A few days later, send a personal email:
“It was such a pleasure to talk with you, Jane. I’m even more impressed with ABC Co. The company is fortunate to have a Director with the dedication and loyalty that you clearly have, and that is exactly the type of leadership I hope to find when I start working. Again, thank you!”
Ten days or so later, send another note or make a phone call:
“Jane, I’m going to be in the area on Tuesday. Do you have any plans for lunch? I have about an hour to kill between appointments.”
And so on. The idea is to build a connection — a real connection.
This approach takes much more time than it takes to attach a résumé to a canned cover letter and click “send”, but it is a worthwhile investment of your time. Just think back to 3 months ago: How is your situation any better now than it was then?
How each of us handle stress is as varied as are we. But it has to be handled — and it’s up to you to do whatever is necessary to handle it in a healthy, balanced manner. Whether you can push your way out on your own, or whether you require the assistance of others, don’t overlook its importance. After all, how you handle the stress of rejection and other life difficulties, and how well you use the resources available to you to turn lemons into lemonade, is not only critical to your personal happiness, it matters to a prospective employer.
Employers want to hire people who go above and beyond the norm, people who exude a certain energy that makes others feel comfortable in their company, and people who demonstrate (not just state) a level of proficiency or expertise from which the company will benefit.
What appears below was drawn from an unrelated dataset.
First-principles data

* amorphous InGaZnO$_4$, O atom (bonded to 1 In, 1 Ga and 1 Zn; 2.98 Å from the defect) at an O vacancy holding one H (charge -1; as H on metal; the missing O was bonded to 1 In, 2 Ga and 1 Zn; nearest metals Ga at 2.0 Å, Zn at 2.0 Å, Ga at 2.2 Å, In at 2.4 Å and Zn at 3.3 Å): DFT (r2SCAN) (remark: not checked against measurements; a learned potential made the glass; it may ionize in a larger cell; metals trap two of the electrons, and in HSE06 such forms are almost never as stable as charge +1; without the cell's charged background, about 0.2 eV higher per unit of positive charge; with the core hole its sign may differ) O 1s XPS binding energy shift (initial-state approximation) referenced to the mean of all O sites in the defect-free film -0.32 eV, O 1s BE shift (initial state only, same atom, defective minus pristine) -0.19 eV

When you face repeated rejection, turn the sting of it into the momentum you need to make a change. If you bury yourself in doubt, if you question what makes someone else “better” than you, you do yourself no favors. Objectivity must take the place of subjective self-doubt.
The person who got the job believed in himself. He established a connection by building rapport. He was memorable, in a positive light, in a sea of forgettable résumés and interviews. The manner in which he achieved these things could have been any number of ways — there isn’t a magical forumla — but you can bet that he did achieve them.
Treat yourself kindly and fairly. Allow yourself a reasonable amount of time to wallow in self-pity, but then move on from it. Get busy. Make a change.